> On Oct. 20, 2018, 6:57 p.m., Ashutosh Chauhan wrote:
> >

Overall latest version of the patch LGTM. It is a bit messy that all this logic 
lives here and probably we could rely on inspectors and existing logic to make 
everything cleaner. Let's get this one in, and we can tackle in follow-up.


> On Oct. 20, 2018, 6:57 p.m., Ashutosh Chauhan wrote:
> > ql/src/test/results/clientpositive/alter_partition_coltype.q.out
> > Line 163 (original), 163 (patched)
> > <https://reviews.apache.org/r/69019/diff/2/?file=2101643#file2101643line163>
> >
> >     String and int comparison happens in double. So, should this be 3.0D ?

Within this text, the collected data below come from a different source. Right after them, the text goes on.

* Ti₂Cu₃/In₂AsP (001) interface: ML-r2SCAN with HSE06 band edges (remark: this method failed a lab check) Schottky barrier to the conduction band -0.10 eV
* CoPt/4H-SiC (0001̄) interface: ML-r2SCAN with HSE06 band edges (remark: this method failed a lab check) Schottky barrier to the conduction band 1.12 eV
* Eu/Ga₂AsSb (001) interface: ML-r2SCAN with HSE06 band edges (remark: this method failed a lab check) Schottky barrier to the conduction band -0.16 eV
* ErAu₂/AlGaN₂ (0001) interface: ML-r2SCAN with HSE06 band edges (remark: this method failed a lab check; 4f levels left out) Schottky barrier to the conduction band 1.66 eV
* HfGe/β-Ga₂O₃ (100) interface: ML-r2SCAN with HSE06 band edges (remark: this method failed a lab check) Schottky barrier to the conduction band 0.12 eV
* V₅Si₃/diamond (001) interface: ML-r2SCAN with HSE06 band edges (remark: this method failed a lab check) Schottky barrier to the conduction band 3.97 eV
* RhBi/InGaP₂ (110) interface: ML-r2SCAN with HSE06 band edges (remark: this method failed a lab check) Schottky barrier to the conduction band 0.94 eV
* Be₅Au/c-BN (001) interface: ML-r2SCAN with HSE06 band edges (remark: this method failed a lab check) Schottky barrier to the conduction band 2.73 eV
* CuZn/ZnSe (110) interface: ML-r2SCAN with HSE06 band edges (remark: this method failed a lab check) Schottky barrier to the conduction band 0.96 eV
* Pt₇Cu/GaN (0001) interface: ML-r2SCAN with HSE06 band edges (remark: this method failed a lab check) Schottky barrier to the conduction band 1.72 eV
* RhSn2 on GaSb(001): ML-r2SCAN with HSE06 band edges (remark: this method failed a lab check) Schottky barrier to the conduction band 0.39 eV
* Hf5Sn3 on Ge(110): ML-r2SCAN with HSE06 band edges (remark: this method failed a lab check) Schottky barrier to the conduction band 0.55 eV
* PtSn₂/Si (001) interface, with Se segregated at the interface: ML-r2SCAN with HSE06 band edges (remark: this method failed a lab check) Schottky barrier to the conduction band 0.47 eV
* V₃Pd/Si (001) interface, with Zn segregated at the interface: ML-r2SCAN with HSE06 band edges (remark: this method failed a lab check) Schottky barrier to the conduction band 0.51 eV
* ReB₂/AlGaAs₂ (110) interface: ML-r2SCAN with HSE06 band edges (remark: this method failed a lab check) Schottky barrier to the conduction band 0.64 eV
* ErBi on Si(001): ML-r2SCAN with HSE06 band edges (remark: this method failed a lab check; 4f levels left out) Schottky barrier to the conduction band 0.27 eV
* Mo2N on AlGaN2(000-1): ML-r2SCAN with HSE06 band edges (remark: this method failed a lab check) Schottky barrier to the conduction band 2.35 eV
* MoNi₃/CdZnTe₂ (001) interface: ML-r2SCAN with HSE06 band edges (remark: this method failed a lab check) Schottky barrier to the conduction band 0.87 eV
* CuAl/ZnO (101̄0) interface: ML-r2SCAN with HSE06 band edges (remark: this method failed a lab check) Schottky barrier to the conduction band -0.35 eV
* TiC/O-terminated diamond (110) interface: ML-r2SCAN with HSE06 band edges (remark: this method failed a lab check) Schottky barrier to the conduction band 3.67 eV
* Zr₃In/O-terminated diamond (001) interface: ML-r2SCAN with HSE06 band edges (remark: this method failed a lab check) Schottky barrier to the conduction band 3.20 eV
* Ni3B on GaP(001): ML-r2SCAN with HSE06 band edges (remark: this method failed a lab check) Schottky barrier to the conduction band 1.22 eV
* PtGe₂/Si (111) interface: ML-r2SCAN with HSE06 band edges (remark: this method failed a lab check) Schottky barrier to the conduction band 0.75 eV
* TiAl₃/Si (001) interface, with Er segregated at the interface: ML-r2SCAN with HSE06 band edges (remark: this method failed a lab check; 4f levels left out) Schottky barrier to the conduction band 0.23 eV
Output of a DFT surrogate for known or invented materials

MgCd3Sb2As6 [P1], (111) surface by ML-r²SCAN+rVV10 → surface energy per unit area 0.6 J/m^2
cubic gallium aluminum antimonide (GaAl3Sb4) [#215], Au_Al center, at the defect's most favorable μ limit by ML-r²SCAN+rVV10 with HSE06 band edges (remark: further charges may be stable) → defect formation energy E^f for a mid-gap Fermi level 1.6 eV
orthorhombic scandium zirconium carbide (ScZr2C3) [#17] by ML-DFT (r2SCAN) → estimated energy band gap 0.0 eV
BL AgPH2O2 by ML-r²SCAN+rVV10 (remark: this method failed a lab check) → energy per unit area required to separate the layers 0.23 J/m^2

ML-HSE06 + SOC gives the interface of AlP0.125As0.875 with Ga0.75In0.25Sb (substrate: InP(001)) (remark: this method failed a lab check) an electron barrier from AlAs0.875P0.125 into In0.25Ga0.75Sb of 0.2 eV.

ML-HSE06 + SOC predicts that In0.5625Ga0.4375As0.875P0.125/Al0.1875Ga0.8125As0.8125P0.1875 on In0.25Al0.75As(001) (remark: this method failed a lab check) has an electron barrier from In0.5625Ga0.4375As0.875P0.125 into Al0.1875Ga0.8125As0.8125P0.1875 of 0.5 eV.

| Crystal | Space group | Case | Theory | Remark | Transition level above valence band (+1/0) [eV] |
|---|---|---|---|---|---|
| BaS | Fm-3m | S vacancy | ML-HSE06 hybrid DFT | further charges may be stable | 3.0 |
| Y3LaO6 | R-3, rhombohedral | O vacancy | ML-DD-RSH-CAM | further charges may be stable | 5.2 |
| ScAuIn2S4 | P-4m2, tetragonal | Ga dopant on an In site | ML-HSE06 hybrid DFT | further charges may be stable | 0.1 |
| Sr2GaSbO6 | I4/m | Si on Ga's site | ML-HSE06 hybrid DFT | further charges may be stable | 3.3 |
| HfS2 | Fd-3m | F on S's site | ML-r²SCAN with HSE06 band edges | further charges may be stable | 1.4 |
| MgTiO3 | R-3, rhombohedral | Li dopant on a Mg site | ML-r²SCAN with HSE06 band edges | further charges may be stable | 0.9 |
| Mg3Ga2As4 | C2/c, monoclinic | As vacancy | ML-HSE06 hybrid DFT | further charges may be stable | 0.6 |
| Y3LuO6 | Cmc21 | Zr on Lu's site | ML-DD-RSH-CAM | further charges may be stable | 5.8 |
| Sn3GeO8 | Immm, orthorhombic | F dopant on an O site | ML-HSE06 hybrid DFT | further charges may be stable | 2.9 |
| YHgGaO4 | Imma, orthorhombic | Si dopant on a Ga site | ML-r²SCAN+rVV10 with HSE06 band edges | further charges may be stable | 2.3 |
| HgGa4As4S | R3m, rhombohedral | Au dopant on a Ga site | ML-r²SCAN with HSE06 band edges | further charges may be stable | 0.1 |
| BaGeTe3 | Pnma, orthorhombic | As dopant on a Ge site | ML-r²SCAN+rVV10 with HSE06 band edges | further charges may be stable | 0.3 |
| HgS | F-43m, cubic | F dopant on a S site | ML-HSE06 hybrid DFT | further charges may be stable | 0.4 |
| AlGaN2 | Pmc21, orthorhombic | N on the Ga site | ML-HSE06 hybrid DFT | further charges may be stable | 2.1 |
| Sr2AgSb | Fm-3m | Ag vacancy | ML-r²SCAN+rVV10 with HSE06 band edges | further charges may be stable | 0.2 |
| ZnInGaO4 | R3m, rhombohedral | Sn dopant on an In site | ML-DD-RSH-CAM | further charges may be stable | 4.4 |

# Neural-network predictions for possibly hypothetical materials (not first-principles results)

Q: What does ML-r2SCAN with HSE06's shift give for a-Li–Te–S (11 at.% Li, 56 at.% Te and 33 at.% S) (remark: a learned potential made the glass; this method failed a lab check)?
A: The estimated Tauc gap is 0.7 eV.

Q: What does ML-r2SCAN with HSE06 band edges give for Ta₃B₄ deposited on CdSe(0001) (remark: this method failed a lab check)?
A: The electron barrier is -0.4 eV.

Task: estimate the ML-HSE06 hybrid DFT result for a potassium self-interstitial (Kᵢ) in KAl₂GeAs in P-3m1, no. 164 (remark: further charges may be stable).
Answer: transition level above valence band (0/-1) 0.8 eV

Q: What does ML-HSE06 hybrid DFT give for a copper atom occupying a zirconium lattice site (Cu(Zr)) in ordered Hf₀.₇₅Zr₀.₂₅O₂ in P-1, no. 2 (remark: further charges may be stable)?
A: The transition level above valence band (0/-1) is 0.9 eV.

{"compound": "R3̄m CuGaO₂(011̄2)/Pa3̄ ZnSe₂(100) junction", "method": "ML-r2SCAN+rVV10 with HSE06 band edges", "valence-band offset (CuGaO₂ minus ZnSe₂) [eV]": -0.33}
{"compound": "InAsP (P content 37.5%)/Hg₀.₁₈₇₅Cd₀.₈₁₂₅S₀.₈₇₅Se₀.₁₂₅ heterostructure grown on Zn₀.₁₂₅Cd₀.₈₇₅Se(001)", "method": "ML-HSE06 with spin–orbit coupling", "remark": "this method failed a lab check", "valence-band offset (InAs₀.₆₂₅P₀.₃₇₅ minus Hg₀.₁₈₇₅Cd₀.₈₁₂₅S₀.₈₇₅Se₀.₁₂₅) [eV]": 0.82}
{"compound": "1L-Sb₂Te₃/IrO₂(110) interface", "method": "ML-r2SCAN+rVV10 with HSE06 band edges", "remark": "this method failed a lab check", "Ec − EF at the interface [eV]": 0.07}
{"compound": "monoclinic K₂As₂O₆", "space_group": "P2₁/c, No. 14", "system": "neutral missing oxygen atom (V_O), O-rich regime", "method": "ML-r2SCAN+rVV10", "E_f [eV]": 1.80}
Properties predicted by machine learning for possibly hypothetical materials (not simulated directly)

Calculations on K2Cd(SeCN)4·2H2O (space group C2/c) with ML-r²SCAN+rVV10 yield a predicted band-gap energy of 3.45 eV.
Calculations on Ba vacancy diffusion in Ba2AlNbO6 (barium aluminum niobate) (space group Fm-3m) (ion charge: 2, path: the easiest) with ML-r²SCAN on a learned potential's paths yield a migration energy ΔE_m of 4.68 eV.
With ML-r²SCAN+rVV10, we obtain for the Li2Tl2SnS4(010) surface (space group Ibam) an ionization potential (IP) of 5.49 eV.
With ML-r²SCAN+rVV10 with HSE06 band edges, we obtain for Cmmm Ta5B6(111) on top of Fm-3m Li2Se(111), lattice match 2 (remark: this method failed a lab check) an n-type Schottky barrier of 1.50 eV.
Calculations on ScB6TeAs2P5 (space group C2/c) with ML-r²SCAN+rVV10 (remark: without LO-TO splitting) yield a highest-frequency Γ mode without LO–TO splitting of 825 cm⁻¹.
Calculations on Sc5Cr4SiSe6O4 (space group Pmm2) with ML-r²SCAN yield a ρ(300 K) of 94 μΩ·cm.
Calculations on a pair of Ni_Fe and Fe_Ni antisite defects in Fe5NiIr4 (space group P4/mmm) (charge: 0) with ML-r²SCAN yield a total energy change on exchanging the positions of two nearby atoms of -0.01 eV.
Calculations on C8H16N2S4 (space group P21/c) with ML-HSE yield a predicted band-gap energy of 4.32 eV.
Calculations on the Sc5Si4(401) surface (space group Cmce) with ML-r²SCAN yield a WF of 3.72 eV.
With ML-HSE06 + SOC, we obtain for ZnO/Mg0.0625Cd0.1875Zn0.75O grown on MgO(0001) (remark: this method failed a lab check) an E_v(ZnO) - E_v(Mg0.0625Cd0.1875Zn0.75O) of -0.03 eV.
With ML-r²SCAN, we obtain for BaSi2AlSn (space group I4mm) a bulk elastic modulus of 56 GPa.
With ML-r²SCAN, we obtain for CrAu (space group P-3m1) a bulk elastic modulus of 128 GPa.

# Output of a DFT surrogate (not first-principles results)

At the ML-r2SCAN+rVV10 level, the Mo-terminated Mo3Si(001)–CuZn(110) interface (remark: this method failed a lab check) shows a work of separation of 3.20 J/m^2.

Properties predicted by machine learning for possibly hypothetical materials:

ML-DFT-r2SCAN run on La1 Mg1 N2 Rh2 [P-4m2] finished: absorptive part of the interband relative permittivity at 1.25 eV = 14
ML-DFT-r2SCAN run on B6 Ca1 Cu1 [P4/mmm] finished: absorptive part of the interband relative permittivity at 1.25 eV = 8
ML-DFT-r2SCAN run on Co1 Rh6 Y2 [Cmmm] finished: absorptive part of the interband relative permittivity at 1.25 eV = 46
ML-DFT-r2SCAN run on Ag7 Ba2 La4 Pd1 W6 [P-4m2] finished: absorptive part of the interband relative permittivity at 1.25 eV = 27
ML-DFT-r2SCAN run on Mn1 Ni4 Si1 [C2/m] finished: absorptive part of the interband relative permittivity at 1.25 eV = 35
ML-DFT-r2SCAN run on Au4 In6 Pd22 Pt3 [I4/mmm] finished: absorptive part of the interband relative permittivity at 1.25 eV = 36
ML-DFT-r2SCAN run on ZrTaAu [P4/nmm] finished: absorptive part of the interband relative permittivity at 1.25 eV = 21
ML-DFT-r2SCAN run on LaPdCu4 [P-6m2] finished: absorptive part of the interband relative permittivity at 1.25 eV = 23
ML-DFT-r2SCAN run on Al5 Ca2 In5 [Pma2] finished: absorptive part of the interband relative permittivity at 1.25 eV = 48
ML-DFT-r2SCAN run on Ca4 Sn3 Zn1 [R-3m] finished: absorptive part of the interband relative permittivity at 1.25 eV = 22
ML-DFT-r2SCAN run on Ba4TaGa2Au10 [I4mm] finished: absorptive part of the interband relative permittivity at 1.25 eV = 23
ML-DFT-r2SCAN run on YRh5Mg [P4/mmm] finished: absorptive part of the interband relative permittivity at 1.25 eV = 44
ML-DFT-r2SCAN run on S6 Sb2 Ta9 [P-62m] finished: absorptive part of the interband relative permittivity at 1.25 eV = 22
ML-DFT-r2SCAN run on Al8 Ca3 Ge1 La1 Ni2 Si3 [P2₁/c] finished: absorptive part of the interband relative permittivity at 1.25 eV = 22
ML-r2SCAN+rVV10 run on Bi3 Ho2 In3 [Pmmm] finished: absorptive part of the interband relative permittivity at 1.25 eV = 38
ML-DFT-r2SCAN run on Ga1 Ge1 Pt1 [F-43m] finished: absorptive part of the interband relative permittivity at 1.25 eV = 18
ML-r2SCAN+rVV10 run on Ag2PdSnTe4 [I-42m] finished: absorptive part of the interband relative permittivity at 1.25 eV = 10
ML-DFT-r2SCAN run on SrMg2CSn [I4mm] finished: absorptive part of the interband relative permittivity at 1.25 eV = 10
ML-DFT-r2SCAN run on Al8 Ga2 V1 [C2/m] finished: absorptive part of the interband relative permittivity at 1.25 eV = 63
ML-DFT-r2SCAN run on La2Co2NiSi6 [Cmmm] finished: absorptive part of the interband relative permittivity at 1.25 eV = 21
ML-DFT-r2SCAN run on Dy2O2I [Cmcm] finished: absorptive part of the interband relative permittivity at 1.25 eV = 3.1
ML-DFT-r2SCAN run on Au8 Hf1 In12 Os4 Ti3 Zr8 [Cmmm] finished: absorptive part of the interband relative permittivity at 1.25 eV = 32
ML-DFT-r2SCAN run on Au1 W1 Zr2 [P4/mmm] finished: absorptive part of the interband relative permittivity at 1.25 eV = 24
ML-DFT-r2SCAN run on Au17 Mn1 Pd4 Te8 [R-3c] finished: absorptive part of the interband relative permittivity at 1.25 eV = 24
ML-DFT-r2SCAN run on Ac3 Ga5 O14 Ta1 [P321] finished: absorptive part of the interband relative permittivity at 1.25 eV = 0.6
ML-DFT-r2SCAN run on InTi2 [I4/mmm] finished: absorptive part of the interband relative permittivity at 1.25 eV = 29
ML-DFT-r2SCAN run on Ir6 Mg1 Sb1 [P4/mmm] finished: absorptive part of the interband relative permittivity at 1.25 eV = 41
ML-DFT-r2SCAN run on Au8 Ba1 Pd4 [I4/mmm] finished: absorptive part of the interband relative permittivity at 1.25 eV = 23
ML-DFT-r2SCAN run on HfAl4Zn2In [P4/mmm] finished: absorptive part of the interband relative permittivity at 1.25 eV = 45
ML-DFT-r2SCAN run on Bi2 Cu1 La1 Si1 [I4mm] finished: absorptive part of the interband relative permittivity at 1.25 eV = 31
ML-DFT-r2SCAN run on La2 Ru1 Si1 [Amm2] finished: absorptive part of the interband relative permittivity at 1.25 eV = 33
ML-DFT-r2SCAN run on CuCo [Fd-3m] finished: absorptive part of the interband relative permittivity at 1.25 eV = 24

This has to do with the way that Calcite generates the SQL. I will create a 
follow-up.


> On Oct. 20, 2018, 6:57 p.m., Ashutosh Chauhan wrote:
> > ql/src/test/results/clientpositive/in_typecheck_pointlook.q.out
> > Lines 56 (patched)
> > <https://reviews.apache.org/r/69019/diff/2/?file=2101646#file2101646line56>
> >
> >     I expected 'Unknown' should have been char of length 6. Is there a 
> > reason to expand the length to 10?
> >     As I mentioned previously if constant is of smaller length, then it 
> > doesn't make a difference, but is unnecessary, but if constant is of bigger 
> > length then LHS, then char::compare() actually truncates constant, so it 
> > better to create char with original length of constant.
> 
> Zoltan Haindrich wrote:
>     It worked before the other way around; constants are expanded to the 
> target type - the addition I've made is that if the constant is longer; then 
> its made invalid
> 
> Ashutosh Chauhan wrote:
>     I think its better to let runtime dictacte the semantics in such cases. 
> So, we just create constant char of its original length and then whatever 
> runtime does with it, we will get that, instead of us "pre-processing" value 
> at compile time. Other way to think about this is if there are 2 cols of 
> char(5) and char(10) what will runtime do? Runtime already has logic to 
> handle such cases, we let it handle that.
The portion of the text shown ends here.